Gregg coached both NFL franchises in Ohio. He led Cleveland from 1975 to 1977 and coached the Bengals from 1980 to 1983. He piloted Cincinnati to Super Bowl XVI after the 1982 season, when the Bengals lost to the San Francisco 49ers.
Gregg was 18-23 as coach of the Browns and 32-25 with the Bengals.
“It’s a sad day here,” Bengals President Mike Brown said in a statement released by the team. “My memories of Forrest are very special. He not only was the coach of the team, but we were also good friends.
“As a coach, he was very successful here. We had good people, good players and he got the best out of them. He was demanding. The players didn’t try to cut corners. They went out and did what they had to do, and what we were doing worked.

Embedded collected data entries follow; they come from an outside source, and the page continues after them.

AgNi3Ru2 (P4/mmm), constrained to the Fe2Ni3Ag lattice by PBEsol+SOC -> theoretical Eg 0.00 eV
AuYSTe (R-3m) by DFT (r2SCAN) -> effective mass of electrons 0.52 m_e
AlGa2P2As (I-4m2), ε_biax = -0.75% in the (001) plane by PET-OMAD-S (machine-learned potential) -> strain energy per atom 0.842 meV atom⁻¹, avg. in-plane stress (+ = tension) -0.863 GPa
Al3IrWTi (Amm2) by DFT (r2SCAN) -> crystallographic density Dx 9.425 g/cm³, mean NN distance 2.623 Å, a-axis length 4.180 Å, unit-cell parameter b 3.496 Å, unit-cell edge length c 12.17 Å, average distance from the Ir site to its 12 nearest neighbors 2.761 Å
BaCa5Ga2O2 (I4/mmm) by DFT-PBEsol -> electronic DOS in a window of about ±0.4 eV centered on the Fermi energy 0.465 states/eV per atom, Hill-averaged shear modulus GH 33.06 GPa, E_VRH 81.23 GPa, highest Gamma-point phonon wavenumber of the calculated cell 341.6 cm⁻¹, νH 0.229, longitudinal sound velocity vl (polycrystalline) 5.016 km/s
Na2ZrBr6 (Fm-3m) by DFT-PBEsol -> frequency of the lowest Γ-point optical mode (negative values denote imaginary frequencies) -72.99 cm⁻¹, direction-averaged optical dielectric constant 3.901, directionally averaged long-wavelength refractive index 1.975, optical birefringence (extraordinary minus ordinary) 0.000
osmium disilicide (Fm-3m), constrained to the FeSi2 lattice by AM05 (remark: without LO-TO splitting) -> ω_max(Γ) 428 cm⁻¹
Zn2CdRb2O4 (C2/m) by hybrid DFT (HSE06) -> theoretical Eg 2.51 eV
Ga2NP (R3m) by DFT (r2SCAN) -> a-axis length 3.524 Å, unit-cell edge length c 34.77 Å, crystallographic density Dx 4.914 g/cm³, mean NN distance 2.081 Å, shortest P–neighbor distance in the first coordination shell 2.247 Å, maximum first-shell P–neighbour separation r_max 2.343 Å
ZnNiSc2 (Fm-3m) by DFT (r2SCAN) -> electrical resistivity at 300 K 26.5 uOhm cm
ordered InAs0.25P0.75 (Pm-3m), +1% [110] uniaxial strain by DFT-PBEsol -> theoretical Eg 0.00 eV
Y2Ba2O5 (C2/m), -4.5% strain along [100], no Poisson relaxation by MACE-MPA-0 (machine-learned potential) -> strain energy per atom 17.68 meV atom⁻¹, longitudinal stress in uniaxial tension (+) or compression (−) -7.304 GPa
PdAg7 (Fm-3m), on the lattice of PdZn7 by DFT (r2SCAN) -> EPC constant λ 0.060, electronic mean free path at room temperature 103.4 nm
GaB2NP2 (P3m1) by DFT (r2SCAN) -> directionally averaged hole effective mass (harmonic mean) 0.362 m_e, Hill-averaged shear modulus GH 140.7 GPa, E_VRH 330.7 GPa, elastic stiffness constant C11 380.7 GPa, elastic stiffness constant C12 68.16 GPa
FePd3Mn4 (P4/mmm) by DFT (r2SCAN) -> magnetization M 2.52 μ_B/atom
BiCu2LaO2S2 (P4mm) by LC-ωPBE -> theoretical minimum direct band gap 6.123 eV
AlB2N3 (Imm2), under 4 GPa by DFT (r2SCAN) -> maximum first-shell B–neighbour separation r_max 1.630 Å, relative volume change -1.262 %
PtCaO3 (Cmcm) by DFT (LDA) (remark: doubtful: it includes the strain energy of another functional's geometry) -> heat of formation -1.96 eV per atom
InCsBr3 (Imm2) by DFT-PBEsol -> mean atomic volume 43.3 Å³/atom
gamma-cesium lead triiodide (Pnma), -2.4% [100] uniaxial strain by hybrid DFT (HSE06) -> theoretical minimum direct band gap 3.276 eV
TaSnGe2 (Pmc21) by OFR2 -> electronic DOS in a window of about ±0.2 eV centered on the Fermi energy 0.486 states/eV per atom
Sr6ZrO8 (Fm-3m), +3% uniaxial strain along [111] by hybrid DFT (HSE06) -> theoretical minimum direct band gap 5.159 eV
TiPtCoAl (F-43m) by DFT (r2SCAN) (remark: not the ground state) -> crystallographic density Dx 9.783 g/cm³, mean NN distance 2.627 Å, a-axis length 6.067 Å, average distance from the Pt site to its 8 nearest neighbors 2.627 Å
layered MoLiO2 (R-3m) by revTPSS -> mean atomic volume 9.0 Å³/atom
Mn2GeSe4 (Cmmm), constrained to the Mn2SnSe4 lattice by DFT (r2SCAN) -> mean NN distance 2.632 Å, average distance from the Ge site to its 6 nearest neighbors 2.610 Å
GaFe (Pm-3m) by hybrid DFT (HSE06) (remark: doubtful: the run may have ended in a false, metastable or unconverged electronic or spin state; without LO-TO splitting) -> ω_max(Γ) 158 cm⁻¹
AlReB4 (P6/mmm) by DFT (r2SCAN) (remark: without LO-TO splitting) -> ω_max(Γ) 859 cm⁻¹
KInO2 (P-3m1) by mBJ -> effective mass of electrons 0.44 m_e
WFeCa2O6 (Fm-3m) by PET-OMat-S (machine-learned potential) (remark: without LO-TO splitting) -> ω_max(Γ) 907 cm⁻¹
ordered Sn0.2Si0.7Ge0.1 (Cm) by PET-OMAD-S (machine-learned potential) -> compression modulus 72 GPa
Pb3SrS4 (R-3m), -0.5% [1-100] uniaxial strain by DFT-PBEsol (remark: doubtful) -> direction-averaged optical dielectric constant 10.87, directionally averaged long-wavelength refractive index 3.297
Zn2Li2Ca3P4 (P-3m1) by hybrid DFT (HSE06) -> heat of formation -0.97 eV per atom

We were somewhat ahead of the curve at the time.”
Gregg also coached the Green Bay Packers from ’84-87, posting a record of 25-37-1.

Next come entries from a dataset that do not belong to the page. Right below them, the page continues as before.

At the r²SCAN level, TaO2F (tantalum dioxyfluoride) in P3121, #152 shows an elongation of the Wulff shape of 1.14, a flatness of the crystal's equilibrium form of 1, a percentage of total facet area from the dominant form in the equilibrium morphology of 51 %, an area-weighted mean surface energy from the Wulff construction of 0.97 J m⁻², a formation energy ΔE_f for a 5 nm crystallite of -3.165 eV/atom and a sphericity of the equilibrium crystal shape of 0.92.

According to r²SCAN, TbCu2In in Fm-3m, #225 has an elongation of the Wulff shape of 1, a flatness of the crystal's equilibrium form of 1, an area-weighted mean surface energy from the Wulff construction of 1.37 J m⁻², a formation energy ΔE_f for a 5 nm crystallite of -0.197 eV/atom, a sphericity of the equilibrium crystal shape of 0.98 and a {100} Wulff area fraction of 18 %.

According to r²SCAN, Hf3Zn3N in Fd-3m, #227 has an elongation of the Wulff shape of 1, a flatness of the crystal's equilibrium form of 1, an area-weighted mean surface energy from the Wulff construction of 2.01 J m⁻², a formation energy ΔE_f for a 5 nm crystallite of -0.563 eV/atom and a sphericity of the equilibrium crystal shape of 0.98.

At the r2SCAN+rVV10 level, In4Nb3O6 in P21/m, #11 shows an elongation of the Wulff shape of 1.02, a flatness of the crystal's equilibrium form of 1.8, a percentage of total facet area from the dominant form in the equilibrium morphology of 45 %, an area-weighted mean surface energy from the Wulff construction of 0.73 J m⁻², a formation energy ΔE_f for a 5 nm crystallite of -1.718 eV/atom and a sphericity of the equilibrium crystal shape of 0.82.

According to r²SCAN, ordered Cs0.5Rb0.5LaThTiO6 in P-4, #81 (remark: with most of the surface rearranged) has an elongation of the Wulff shape of 1.05, a flatness of the crystal's equilibrium form of 1, an area-weighted mean surface energy from the Wulff construction of 0.83 J m⁻², a formation energy ΔE_f for a 5 nm crystallite of -3.277 eV/atom and a sphericity of the equilibrium crystal shape of 0.93.

At the r²SCAN level, Hf3O3N2 in Cmcm, #63 shows an elongation of the Wulff shape of 1.11, a flatness of the crystal's equilibrium form of 1.03, a percentage of total facet area from the dominant form in the equilibrium morphology of 42 %, an area-weighted mean surface energy from the Wulff construction of 1.26 J m⁻², a formation energy ΔE_f for a 5 nm crystallite of -2.812 eV/atom and a sphericity of the equilibrium crystal shape of 0.88.

At the r²SCAN level, Sc7GaN7 in Cmcm shows an elongation of the Wulff shape of 1, a flatness of the crystal's equilibrium form of 5.85, a percentage of total facet area from the dominant form in the equilibrium morphology of 74 %, an area-weighted mean surface energy from the Wulff construction of 0.46 J m⁻², a formation energy ΔE_f for a 5 nm crystallite of -1.904 eV/atom and a sphericity of the equilibrium crystal shape of 0.56.

At the r2SCAN+rVV10 level, CsBa5Ti17NbSb24 in Fmm2, #42 shows an elongation of the Wulff shape of 1.08, a flatness of the crystal's equilibrium form of 3.37, a percentage of total facet area from the dominant form in the equilibrium morphology of 65 %, an area-weighted mean surface energy from the Wulff construction of 0.56 J m⁻², a formation energy ΔE_f for a 5 nm crystallite of -0.593 eV/atom and a sphericity of the equilibrium crystal shape of 0.70.

According to r²SCAN, Zr4C2O in C2/m, #12 has an elongation of the Wulff shape of 1.01, a flatness of the crystal's equilibrium form of 1.18, a percentage of total facet area from the dominant form in the equilibrium morphology of 42 %, an area-weighted mean surface energy from the Wulff construction of 1.91 J m⁻², a formation energy ΔE_f for a 5 nm crystallite of -1.196 eV/atom and a sphericity of the equilibrium crystal shape of 0.89.

At the r2SCAN+rVV10 level, Ti6Re2Os3Hg5 in P-4m2, #115 shows an elongation of the Wulff shape of 1, a flatness of the crystal's equilibrium form of 3.61, a percentage of total facet area from the dominant form in the equilibrium morphology of 65 %, an area-weighted mean surface energy from the Wulff construction of 1.14 J m⁻², a formation energy ΔE_f for a 5 nm crystallite of -0.205 eV/atom and a sphericity of the equilibrium crystal shape of 0.70.

According to r²SCAN, HfZr3C4 in P-6m2 has an elongation of the Wulff shape of 1.35, a flatness of the crystal's equilibrium form of 1, a percentage of total facet area from the dominant form in the equilibrium morphology of 52 %, an area-weighted mean surface energy from the Wulff construction of 2.44 J m⁻², a formation energy ΔE_f for a 5 nm crystallite of -0.621 eV/atom and a sphericity of the equilibrium crystal shape of 0.93.

At the r²SCAN level, Sc7As3Se in P3m1, #156 shows an elongation of the Wulff shape of 1.13, a flatness of the crystal's equilibrium form of 1, an area-weighted mean surface energy from the Wulff construction of 0.89 J m⁻², a formation energy ΔE_f for a 5 nm crystallite of -0.958 eV/atom and a sphericity of the equilibrium crystal shape of 0.93.

At the r2SCAN+rVV10 level, NaTbMgZr2B5 in R-3m shows an elongation of the Wulff shape of 1, a flatness of the crystal's equilibrium form of 4.88, a percentage of total facet area from the dominant form in the equilibrium morphology of 68 %, an area-weighted mean surface energy from the Wulff construction of 0.92 J m⁻², a formation energy ΔE_f for a 5 nm crystallite of -0.568 eV/atom and a sphericity of the equilibrium crystal shape of 0.63.

According to r²SCAN, Ti5N6 in C2/m has an elongation of the Wulff shape of 1.01, a flatness of the crystal's equilibrium form of 1.01, a percentage of total facet area from the dominant form in the equilibrium morphology of 65 %, an area-weighted mean surface energy from the Wulff construction of 1.32 J m⁻², a formation energy ΔE_f for a 5 nm crystallite of -1.670 eV/atom and a sphericity of the equilibrium crystal shape of 0.82.

According to r²SCAN, Nb2Co12P7 in P-6, #174 has an elongation of the Wulff shape of 1.01, a flatness of the crystal's equilibrium form of 1, an area-weighted mean surface energy from the Wulff construction of 2.03 J m⁻², a formation energy ΔE_f for a 5 nm crystallite of -0.414 eV/atom and a sphericity of the equilibrium crystal shape of 0.95.

According to r2SCAN+rVV10, Hf15N16 in P-3m1 has an elongation of the Wulff shape of 1.24, a flatness of the crystal's equilibrium form of 1, a percentage of total facet area from the dominant form in the equilibrium morphology of 26 %, an area-weighted mean surface energy from the Wulff construction of 2.37 J m⁻², a formation energy ΔE_f for a 5 nm crystallite of -1.737 eV/atom and a sphericity of the equilibrium crystal shape of 0.94.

“It saddens me greatly that he’s gone and I express sympathy to Barbara and his children,” Brown said.
A member of the NFL’s 75th Anniversary team and the all-decade team of the 1960s, Gregg won three Super Bowls as a player, spending most of his career playing for Vince Lombardi’s Packers. He played in the first two Super Bowls and three other NFL championship teams in Green Bay. He played from 1956 to 1971, spending all but his final season in Green Bay. He ended his career with Dallas in 1971.
He played in nine Pro Bowls.
“The game lost a giant today,” Hall of Fame President and CEO David Baker said in a statement. “Forrest Gregg exemplified greatness during a legendary career that earned him a bronzed bust in Canton. He was the type of player who led by example and, in doing so, raised the level of play of all those around him. Forrest symbolized many great traits and virtues that can be learned from this game to inspire people from all walks of life.
“Our heartfelt condolences go to Forrest’s wife Barb and the entire Gregg family. We hope that they find comfort in knowing that his great legacy will live forever at the Pro Football Hall of Fame.”